UserWarning: A NumPy version >=1.17.3 and <1.25.0 is required

Fix: This warning appears when SciPy was compiled against an older NumPy. It’s generally harmless for GARAGE’s usage. To fix, re-install the environment:

conda create --name venv_garage python=3.12.5
conda activate venv_garage
pip install -r requirements_garage.txt

Runtime errors

CUDA out of memory

RuntimeError: CUDA out of memory. Tried to allocate ...

Fixes (in order of preference):

  1. Reduce leakage_fraction in config.py (0.2 → 0.1).

  2. Reduce the GAN batch size (edit garage.py).

  3. Run on CPU by modifying garage.py:

    DEVICE = torch.device("cpu")
    
  4. For CBMC specifically, the 7,895 × 2,000 matrix with KNN graph can be memory-intensive. Consider using a CPU-only run.

File not found

FileNotFoundError: [Errno 2] No such file or directory: 'data/cell_types/...'

Fix: Ensure you’re running from the repository root:

cd /path/to/GARAGE
python -m data_generation.garage --dataset yan

Data shape mismatch

ValueError: shapes (124,10564) and (150,100) not aligned

Fix: The generated file may be from a different dataset than the one specified. Check:

  • --dataset flag matches the input the generator was trained on.

  • The --gen_csv file corresponds to the correct dataset.

Leiden returns 1 cluster

Best resolution: 0.10 | ARI: 0.00  (only 1 cluster found)

Fix: The resolution sweep range is too low for your data. Edit the range in data_validation/data_validation.py:

RESOLUTION_RANGES = {
    "my_dataset": np.arange(0.01, 5.01, 0.05),  # Wider range
}

Leiden returns too many clusters (1 per cell)

Best resolution: 3.00 | ARI: 0.00  (n_clusters = n_cells)

Fix: The resolution is too high. Narrow the range:

RESOLUTION_RANGES = {
    "my_dataset": np.arange(0.05, 1.01, 0.05),
}

Training problems

GAT loss doesn’t decrease

epoch    0: loss=2.302, acc=0.140
epoch 1000: loss=2.301, acc=0.142
epoch 7000: loss=2.298, acc=0.145

Fix: The GAT is not learning. Check:

  1. The expression matrix might be on a scale that confuses the network. Try scaling to \([0, 1]\).

  2. The cell-type labels might not be parseable. Check DATASET_CONFIG['your_dataset']['label_col'].

  3. Reduce the learning rate in the GAT’s Adam optimiser.

GAN generator loss diverges

iter    0: D_loss=1.231, G_loss=0.823
iter 1000: D_loss=0.035, G_loss=8.421
iter 2000: D_loss=0.001, G_loss=12.743

Fix: The discriminator is too strong relative to the generator. Solutions:

  1. Reduce discriminator learning rate (d_lr: 0.0004 → 0.0001).

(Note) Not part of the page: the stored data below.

Relaxed structures from a DFT study of these cases:
- C on O's site with added F near the interface of amorphous SiO2 on amorphous InGaZnO4 (model 2)
- C on O's site near the interface of amorphous SiO2 on amorphous InGaZnO4 (model 2)

They can include metastable forms and reference structures, such as a clean host or a free molecule. Learned potentials proposed many of the starting structures, and made any amorphous part.

A periodic cell (CGa20In20O149Si35Zn20, charge +1, net moment 1 μB), relaxed in r2SCAN:
245
Lattice="11 0 0 0 11 0 0 0 26.7144" pbc="T T T"
In 10.998 9.099 0.024
O 3.635 9.167 0.06
O 7.029 1.47 0.163
Zn 9.062 1.271 0.275
O 7.282 3.96 0.439
Zn 10.659 3.741 0.658
O 6.753 6.903 0.687
Zn 5.896 0.14 0.835
O 6.824 9.485 0.858
Zn 2.753 7.654 1.031
Ga 2.597 10.583 1.016
O 9.754 10.632 1.009
O 9.776 7.937 1.292
Zn 2.385 2.572 1.64
O 3.932 6.355 1.646
O 4.243 0.218 1.711
O 1.6 9.157 1.728
O 9.304 5.186 1.82
O 9.595 2.478 1.97
O 1.073 4.083 2.01
O 1.616 0.876 2.088
In 8.525 9.326 2.263
Zn 10.555 6.617 2.391
Zn 10.572 0.739 2.481
In 7.894 3.644 2.527
In 5.727 6.816 2.52
O 3.673 3.397 2.73
In 2.795 5.228 3
O 1.378 6.854 3.178
O 6.64 2.238 3.436
O 7.416 7.839 3.403
Ga 4.615 10.497 3.393
O 6.783 5.19 3.525
Ga 1.909 8.655 3.517
O 3.815 8.857 3.574
O 8.994 10.889 3.625
In 10.879 3.581 3.669
O 6.391 10.437 3.744
Zn 4.791 2.537 3.993
Zn 1.923 0.839 4.067
O 0.246 1.692 4.338
Ga 8.275 6.199 4.326
O 4.529 6.349 4.323
O 9.943 6.922 4.313
Ga 7.413 0.875 4.423
O 3.799 0.764 4.508
O 1.092 10.034 4.461
O 9.161 4.306 4.601
O 1.531 4.608 4.85
Zn 6.935 8.896 5.034
Zn 10.065 0.256 5.243
Ga 5.725 5.182 5.214
In 0.665 6.488 5.373
Ga 4.037 7.797 5.383
O 4.395 3.854 5.477
O 2.209 7.929 5.457
O 8.62 1.516 5.715
O 7.09 6.692 5.753
O 5.17 9.146 6.045
O 6.095 1.169 6.202
Ga 2.695 3.951 6.22
Ga 1.262 9.566 6.275
O 8.071 9.855 6.257
O 6.891 4.301 6.418
In 4.339 0.192 6.521
In 8.902 3.395 6.586
O 0.077 8.141 6.68
O 0.139 0.01 6.841
O 2.513 2.198 6.79
O 4.369 6.735 7.009
O 2.738 10.081 7.236
Zn 7.685 0.507 7.349
Zn 5.957 2.814 7.256
Ga 0.861 1.564 7.469
O 10.803 3.067 7.5
O 1.935 5.222 7.47
Ga 7.393 5.876 7.464
Zn 5.559 8.151 7.704
Ga 8.587 8.896 7.722
O 9.163 5.278 7.778
C 10.37 8.24 7.854
O 7.798 2.287 8.243
Ga 3.128 6.402 8.312
O 7.325 7.625 8.297
O 4.674 3.619 8.374
Zn 0.16 4.744 8.387
O 4.519 0.587 8.701
Zn 3.323 2.282 8.767
O 7.987 10.127 9.043
O 2.197 7.816 9.136
O 1.615 1.323 9.176
O 6.939 5.155 9.162
In 3.312 9.772 9.21
Ga 0.342 7.688 9.42
O 4.963 8.556 9.477
Ga 8.74 5.553 9.791
O 10.723 5.965 9.829
Ga 5.349 4.486 9.889
O 3.988 5.819 9.856
Ga 8.439 2.383 9.951
O 9.889 1.245 10.128
Zn 9.507 10.37 10.269
In 6.862 8.68 10.437
Ga 0.565 1.838 10.59
In 5.07 1.041 10.691
O 4.011 2.847 10.721
O 9.091 3.953 10.678
O 10.976 9.022 10.742
O 1.075 3.577 10.975
O 7.115 1.795 11.143
O 8.203 6.897 11.053
O 3.291 10.644 11.107
Ga 3.965 6.924 11.329
O 5.866 10.356 11.569
Ga 2.772 3.791 11.687
O 5.872 4.639 11.705
O 8.45 9.551 11.766
Zn 10.581 4.577 11.868
In 1.489 9.966 11.898
O 5.529 7.677 12.053
O 0.806 0.936 12.178
O 2.844 8.167 12.177
O 3.053 5.559 12.329
In 9.702 7.931 12.356
Zn 6.886 3.231 12.573
O 10.894 6.281 12.63
In 7.411 0.153 12.728
In 6.92 6.164 12.734
In 4.389 9.518 12.923
Zn 1.555 6.921 13.196
O 2.747 3.205 13.428
O 0.445 8.84 13.515
O 6.123 1.801 13.612
O 10.414 3.416 13.648
O 8.061 4.508 13.553
O 9.016 0.633 13.856
In 0.981 2.05 13.906
O 8.312 7.322 13.884
O 2.517 10.336 13.876
In 3.572 4.913 14.298
O 5.704 10.418 14.295
O 5.401 6.023 14.385
Si 9.206 3.969 14.598
Si 1.227 9.738 14.646
Si 5.613 0.937 14.894
O 0.216 10.958 15.048
O 2.25 6.401 15.08
Si 9.562 10.881 15.148
O 9.011 9.377 15.223
O 4.12 1.361 15.332
Si 8.258 7.97 15.367
O 8.422 2.876 15.491
O 4.138 8.082 15.517
O 9.837 4.982 15.72
Si 5.409 7.063 15.653
O 1.655 2.438 15.753
O 6.684 8.011 15.751
O 1.595 8.848 15.926
Si 2.655 7.64 16.075
O 6.603 1.123 16.166
Si 3.169 2.328 16.19
O 3.947 3.864 16.178
O 9.181 0.6 16.537
Si 8.046 1.746 16.569
O 8.965 7.211 16.584
O 5.202 6.088 16.929
Si 9.425 5.754 17.09
Si 4.719 4.639 17.452
O 2.777 7.373 17.642
O 3.179 1.893 17.722
O 5.949 3.751 17.924
O 8.217 4.997 17.851
O 8.073 2.344 18.063
O 10.584 6.003 18.184
O 0.754 0.729 18.381
Si 7.456 3.753 18.537
O 3.665 4.798 18.636
Si 2.005 1.719 18.808
O 1.398 3.149 19.245
Si 2.643 7.851 19.188
O 9.844 9.723 19.227
O 3.062 9.391 19.427
Si 10.862 10.975 19.526
O 1.138 7.53 19.638
Si 10.906 6.496 19.704
O 2.858 1.022 19.996
O 7.48 3.838 20.14
Si 3.845 5.38 20.149
O 3.613 6.966 20.109
O 9.977 1.084 20.328
O 9.737 7.374 20.424
Si 2.562 10.517 20.496
O 0.252 5.15 20.552
O 5.348 5.218 20.622
Si 9.31 8.933 20.588
O 0.968 10.367 20.555
Si 1.323 3.934 20.661
O 7.719 8.983 20.946
O 2.764 4.587 21.041
Si 6.578 4.476 21.328
O 7.788 0.504 21.824
Si 9.411 0.555 21.759
O 1.009 2.789 21.755
O 9.834 9.94 21.816
O 3.171 10.395 21.96
O 7.409 5.564 22.147
O 5.944 3.315 22.243
O 5.658 9.877 22.219
Si 7.251 9.986 22.165
O 10.024 1.502 22.913
Si 4.424 10.628 22.924
O 4.869 1.146 23.208
Si 0.45 2.244 23.156
O 9.683 5.024 23.282
O 8.913 7.441 23.33
Si 8.329 5.921 23.423
Si 5.33 2.644 23.551
O 7.818 9.719 23.674
O 1.335 1.21 24.048
O 3.979 3.375 24.131
O 0.495 3.493 24.163
O 1.028 6.027 24.161
Si 8.904 8.706 24.338
O 3.99 9.99 24.333
Si 10.84 4.935 24.383
O 6.472 2.748 24.71
O 7.584 5.64 24.801
O 3.272 7.411 24.751
O 10.31 9.283 24.81
Si 2.104 6.416 25.302
Si 4.087 8.712 25.291
O 5.653 8.323 25.39
Si 1.171 1.345 25.667
Si 3.493 3.555 25.66
O 8.225 8.169 25.751
O 2.805 5.008 25.851
O 10.293 5.001 25.916
O 2.399 2.406 26.213
O 10.789 1.961 26.259
Si 6.39 2.903 26.323
O 1.492 10.867 26.26
O 1.339 7.203 26.497
Si 6.798 8.252 26.499
O 4.79 3.202 26.61
In 8.426 5.771 26.671

A periodic cell (CGa20In20O149Si35Zn20, charge +1, net moment 1 μB), relaxed in r2SCAN:
245
Lattice="11 0 0 0 11 0 0 0 26.7144" pbc="T T T"
In 0.004 9.086 -0.003
O 3.599 9.139 0.082
O 7.035 1.492 0.153
Zn 9.065 1.256 0.274
O 7.288 3.991 0.416
Zn 10.657 3.735 0.659
O 6.76 6.925 0.684
Zn 5.896 0.162 0.817
O 6.824 9.505 0.851
Ga 2.586 10.562 1.032
O 9.764 10.605 0.994
Zn 2.695 7.63 1.093
O 9.739 7.87 1.196
O 3.929 6.339 1.642
O 4.247 0.21 1.701
Zn 2.394 2.569 1.653
O 9.329 5.16 1.812
O 1.564 9.168 1.766
O 9.587 2.452 1.969
O 1.076 4.062 2.009
O 1.624 0.873 2.098
In 8.544 9.28 2.229
Zn 10.589 6.61 2.344
Zn 10.595 0.73 2.457
In 7.899 3.651 2.478
In 5.711 6.819 2.505
O 3.675 3.407 2.741
In 2.789 5.237 3.03
O 1.39 6.843 3.082
O 6.653 2.243 3.401
O 7.388 7.852 3.389
Ga 4.62 10.481 3.377
O 6.809 5.191 3.504
Ga 1.877 8.629 3.571
O 3.81 8.854 3.576
O 9.017 10.856 3.593
In 10.9 3.588 3.676
O 6.396 10.439 3.755
Zn 4.798 2.519 3.973
Zn 1.924 0.809 4.084
O 9.926 6.995 4.204
Ga 7.471 0.87 4.317
O 0.257 1.695 4.34
Ga 8.289 6.226 4.287
O 4.552 6.336 4.328
O 3.814 0.76 4.488
O 1.081 10.036 4.528
O 9.215 4.351 4.631
O 1.536 4.636 4.88
Zn 6.94 8.905 5.024
Zn 10.115 0.229 5.215
Ga 5.75 5.154 5.176
Ga 4.016 7.787 5.376
O 2.193 7.862 5.39
O 4.425 3.823 5.481
In 0.521 6.458 5.488
O 8.625 1.492 5.659
O 7.113 6.673 5.75
O 5.194 9.119 6.048
O 6.102 1.127 6.228
Ga 2.714 3.923 6.204
O 8.204 9.786 6.241
O 6.904 4.264 6.394
Ga 1.183 9.512 6.361
In 4.322 0.186 6.497
In 8.919 3.37 6.55
O 2.537 2.155 6.762
O 0.088 0.04 6.894
O 4.353 6.735 7.021
C 0.095 8.006 6.968
Zn 5.961 2.784 7.236
O 2.739 10.068 7.223
Zn 7.733 0.51 7.26
Ga 7.391 5.821 7.438
Ga 0.868 1.577 7.452
O 10.809 3.076 7.462
O 2.057 5.031 7.616
Zn 5.576 8.106 7.696
Ga 8.537 8.879 7.744
O 9.142 5.237 7.803
O 10.239 8.155 8.046
O 7.838 2.26 8.222
Zn 0.168 4.793 8.268
Ga 3.136 6.354 8.321
O 7.373 7.58 8.294
O 4.726 3.583 8.401
O 4.518 0.59 8.702
Zn 3.324 2.301 8.745
O 2.185 7.801 9.125
O 8.051 10.088 9.061
O 1.62 1.369 9.175
O 6.925 5.161 9.163
In 3.35 9.775 9.179
Ga 0.399 7.645 9.523
O 5.005 8.561 9.464
Ga 8.725 5.557 9.772
O 10.711 5.989 9.752
Ga 8.446 2.405 9.934
Ga 5.353 4.477 9.905
O 4.013 5.832 9.879
O 9.893 1.275 10.161
Zn 9.52 10.414 10.305
In 6.871 8.681 10.466
Ga 0.578 1.866 10.591
In 5.081 1.057 10.668
O 4.016 2.859 10.741
O 9.082 3.975 10.687
O 10.996 9.05 10.675
O 1.067 3.591 11.032
O 7.122 1.812 11.135
O 8.208 6.908 11.057
O 3.312 10.627 11.094
Ga 3.985 6.914 11.358
O 5.885 10.372 11.561
Ga 2.776 3.793 11.705
O 5.879 4.652 11.722
O 8.473 9.568 11.784
Zn 10.554 4.561 11.903
In 1.508 9.979 11.881
O 5.54 7.691 12.073
O 0.818 0.938 12.172
O 2.848 8.166 12.172
O 3.061 5.561 12.352
In 9.693 7.942 12.379
Zn 6.894 3.238 12.573
O 10.919 6.309 12.552
In 7.412 0.176 12.734
In 6.927 6.165 12.75
In 4.395 9.533 12.911
Zn 1.569 6.914 13.196
O 2.76 3.203 13.445
O 0.442 8.859 13.48
O 6.13 1.815 13.623
O 8.073 4.511 13.562
O 10.421 3.425 13.67
O 9.016 0.647 13.864
In 0.991 2.052 13.905
O 8.32 7.317 13.902
O 2.519 10.338 13.868
In 3.582 4.909 14.317
O 5.707 10.429 14.289
O 5.405 6.029 14.395
Si 9.207 3.974 14.619
Si 1.223 9.742 14.63
Si 5.616 0.945 14.899
O 0.216 10.96 15.043
O 2.247 6.399 15.08
O 9.011 9.382 15.22
Si 9.562 10.889 15.153
O 4.123 1.362 15.342
Si 8.254 7.977 15.383
O 8.424 2.882 15.51
O 4.13 8.084 15.523
O 9.834 4.999 15.729
Si 5.404 7.07 15.662
O 1.655 2.431 15.758
O 6.678 8.023 15.754
O 1.578 8.838 15.902
Si 2.645 7.641 16.076
O 6.607 1.123 16.172
Si 3.168 2.325 16.202
O 3.947 3.863 16.19
O 9.184 0.603 16.544
Si 8.047 1.748 16.584
O 8.955 7.221 16.603
O 5.196 6.092 16.936
Si 9.422 5.763 17.106
Si 4.718 4.643 17.465
O 2.759 7.386 17.645
O 3.177 1.893 17.732
O 5.951 3.756 17.931
O 8.22 4.997 17.862
O 8.069 2.344 18.076
O 10.585 6.013 18.192
O 0.752 0.732 18.385
Si 7.455 3.755 18.552
O 3.66 4.801 18.642
Si 2.001 1.721 18.82
Si 2.635 7.858 19.196
O 9.838 9.728 19.222
O 1.396 3.154 19.252
O 3.057 9.398 19.435
Si 10.857 10.978 19.528
Si 10.9 6.503 19.715
O 1.132 7.537 19.652
O 2.852 1.025 20.009
O 3.61 6.971 20.107
O 7.478 3.841 20.152
Si 3.841 5.385 20.157
O 9.972 1.092 20.323
O 9.724 7.382 20.422
Si 2.554 10.52 20.509
O 0.246 5.154 20.557
O 5.347 5.225 20.619
Si 9.294 8.941 20.584
O 0.96 10.369 20.558
Si 1.318 3.937 20.67
O 7.702 8.998 20.933
O 2.759 4.594 21.047
Si 6.567 4.476 21.339
O 7.774 0.519 21.803
Si 9.399 0.565 21.753
O 1.003 2.79 21.759
O 9.82 9.95 21.807
O 3.155 10.395 21.974
O 5.915 3.309 22.231
O 7.393 5.556 22.169
O 5.641 9.887 22.225
Si 7.234 10.003 22.154
O 10.015 1.504 22.91
Si 4.407 10.628 22.944
O 4.85 1.148 23.224
Si 0.442 2.243 23.16
O 9.684 5.046 23.28
O 8.89 7.46 23.308
Si 8.326 5.935 23.431
Si 5.313 2.648 23.553
O 7.813 9.748 23.657
O 1.329 1.21 24.051
O 3.967 3.385 24.134
O 0.481 3.493 24.163
O 1.032 6.026 24.156
Si 8.892 8.726 24.32
Si 10.839 4.941 24.383
O 3.967 9.994 24.352
O 6.467 2.765 24.697
O 3.265 7.41 24.747
O 7.604 5.664 24.82
O 10.306 9.288 24.786
Si 2.1 6.418 25.304
Si 4.061 8.712 25.31
O 5.631 8.339 25.397
Si 1.174 1.341 25.673
Si 3.488 3.561 25.667
O 8.201 8.203 25.725
O 2.795 5.011 25.859
O 10.302 5.005 25.917
O 2.401 2.404 26.216
O 10.79 1.955 26.263
Si 6.396 2.927 26.311
O 1.494 10.863 26.264
O 1.327 7.211 26.491
Si 6.787 8.272 26.492
O 4.794 3.212 26.606
In 8.466 5.831 26.685

A periodic cell (CGa20In20O149Si35Zn20, charge -1, net moment 1 μB), relaxed in r2SCAN:
245
Lattice="11 0 0 0 11 0 0 0 26.7144" pbc="T T T"
In 10.976 9.094 0.018
O 3.543 9.139 0.089
O 7.024 1.479 0.191
Zn 9.059 1.257 0.323
O 7.268 3.987 0.439
Zn 10.637 3.738 0.687
O 6.736 6.927 0.676
O 6.827 9.515 0.861
Zn 5.927 0.187 1.004
O 9.755 10.596 1.015
Zn 2.669 7.643 1.144
Ga 2.547 10.56 1.068
O 9.69 7.861 1.165
O 3.918 6.345 1.629
O 4.205 0.188 1.732
Zn 2.366 2.519 1.72
O 9.325 5.143 1.788
O 1.51 9.158 1.792
O 9.57 2.449 1.973
O 1.071 4.038 2.02
O 1.585 0.838 2.15
Zn 10.551 6.605 2.302
In 8.524 9.274 2.27
Zn 10.529 0.706 2.539
In 7.89 3.64 2.531
In 5.702 6.797 2.522
O 3.727 3.391 2.659
In 2.834 5.2 3.022
O 1.372 6.835 3.096
O 6.629 2.22 3.407
O 7.352 7.846 3.391
Ga 4.548 10.465 3.428
O 6.791 5.188 3.512
Ga 1.797 8.671 3.632
O 3.695 8.86 3.611
O 8.95 10.857 3.604
In 10.902 3.535 3.704
O 6.343 10.445 3.679
Zn 4.777 2.52 3.976
Zn 1.85 0.744 4.183
O 9.884 7.075 4.151
O 0.186 1.637 4.349
Ga 8.275 6.23 4.317
O 4.505 6.347 4.326
Ga 7.361 0.86 4.441
O 3.755 0.769 4.497
O 9.227 4.393 4.619
O 0.947 9.987 4.637
O 1.593 4.557 4.817
Zn 6.904 8.927 5.011
Ga 5.726 5.182 5.228
In 0.587 6.401 5.173
Zn 10.013 0.15 5.281
O 4.413 3.833 5.44
Ga 3.952 7.78 5.426
O 2.103 7.845 5.484
O 8.606 1.504 5.684
O 7.083 6.645 5.749
O 5.144 9.138 5.993
O 6.107 1.07 6.189
Ga 2.735 3.903 6.23
O 8.174 9.797 6.171
O 6.894 4.252 6.408
In 4.247 0.221 6.524
Ga 1.024 9.464 6.549
In 8.928 3.357 6.578
O 2.561 2.114 6.725
O 0.036 0.107 6.955
O 4.433 6.737 7.012
O 10.866 6.784 7.014
O 2.68 10.034 7.237
Zn 7.757 0.42 7.345
Zn 6.026 2.724 7.263
O 10.899 3.212 7.314
Ga 0.854 1.653 7.447
Ga 7.388 5.81 7.481
C 10.783 8.179 7.454
O 2.142 5.014 7.612
Zn 5.751 8.131 7.595
Ga 8.907 8.806 7.559
O 9.05 5.076 7.909
Zn 0.131 5.047 8.133
O 7.84 2.231 8.245
O 7.563 7.613 8.191
Ga 3.211 6.336 8.324
O 4.786 3.557 8.405
O 4.511 0.6 8.671
Zn 3.337 2.339 8.758
O 8.248 10.063 8.888
O 1.616 1.491 9.164
O 6.886 5.27 9.23
O 2.326 7.75 9.218
In 3.414 9.707 9.168
Ga 0.424 7.812 9.281
O 5.157 8.608 9.347
Ga 8.756 5.614 9.794
O 10.669 6.154 9.76
Ga 8.462 2.467 9.949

  2. Increase ng_steps (more generator updates per discriminator step: 2 → 3).

  3. Decrease nd_steps (fewer discriminator updates: 5 → 2).

  4. Remove label smoothing (set label_smooth_real = 1.0, label_smooth_fake = 0.0).

Mode collapse (generator produces only one cell type)

Check with UMAP:

python -m data_validation.data_validation \
    --dataset muraro \
    --gen_csv data/gen_data/muraro_data_mixdata_iter3_top_426.csv \
    --method cv2 --plot_umap

If the UMAP shows only 1–2 clusters while the real data shows 10+, the generator has mode-collapsed.

Fix:

  1. Increase leakage_fraction (0.2 → 0.3).

  2. Increase priority_weight (2.0 → 4.0).

  3. Train for fewer iterations (20,001 → 10,000) — sometimes longer training worsens mode collapse.

NaN losses

iter 500: D_loss=nan, G_loss=nan

Fix: Numerical instability. Solutions:

  1. Reduce learning rates.

  2. Add gradient clipping to the optimisers.

  3. Check that the input data doesn’t contain NaN values.

  4. Increase the epsilon in Adam (torch.optim.Adam(..., eps=1e-4)).


Validation problems

All metrics are zero

ARI: 0.0000, NMI: 0.0000, F1: 0.0000

Fix: Nothing was learned. Check:

  1. The generated CSV contains variation (not all zeros/ones).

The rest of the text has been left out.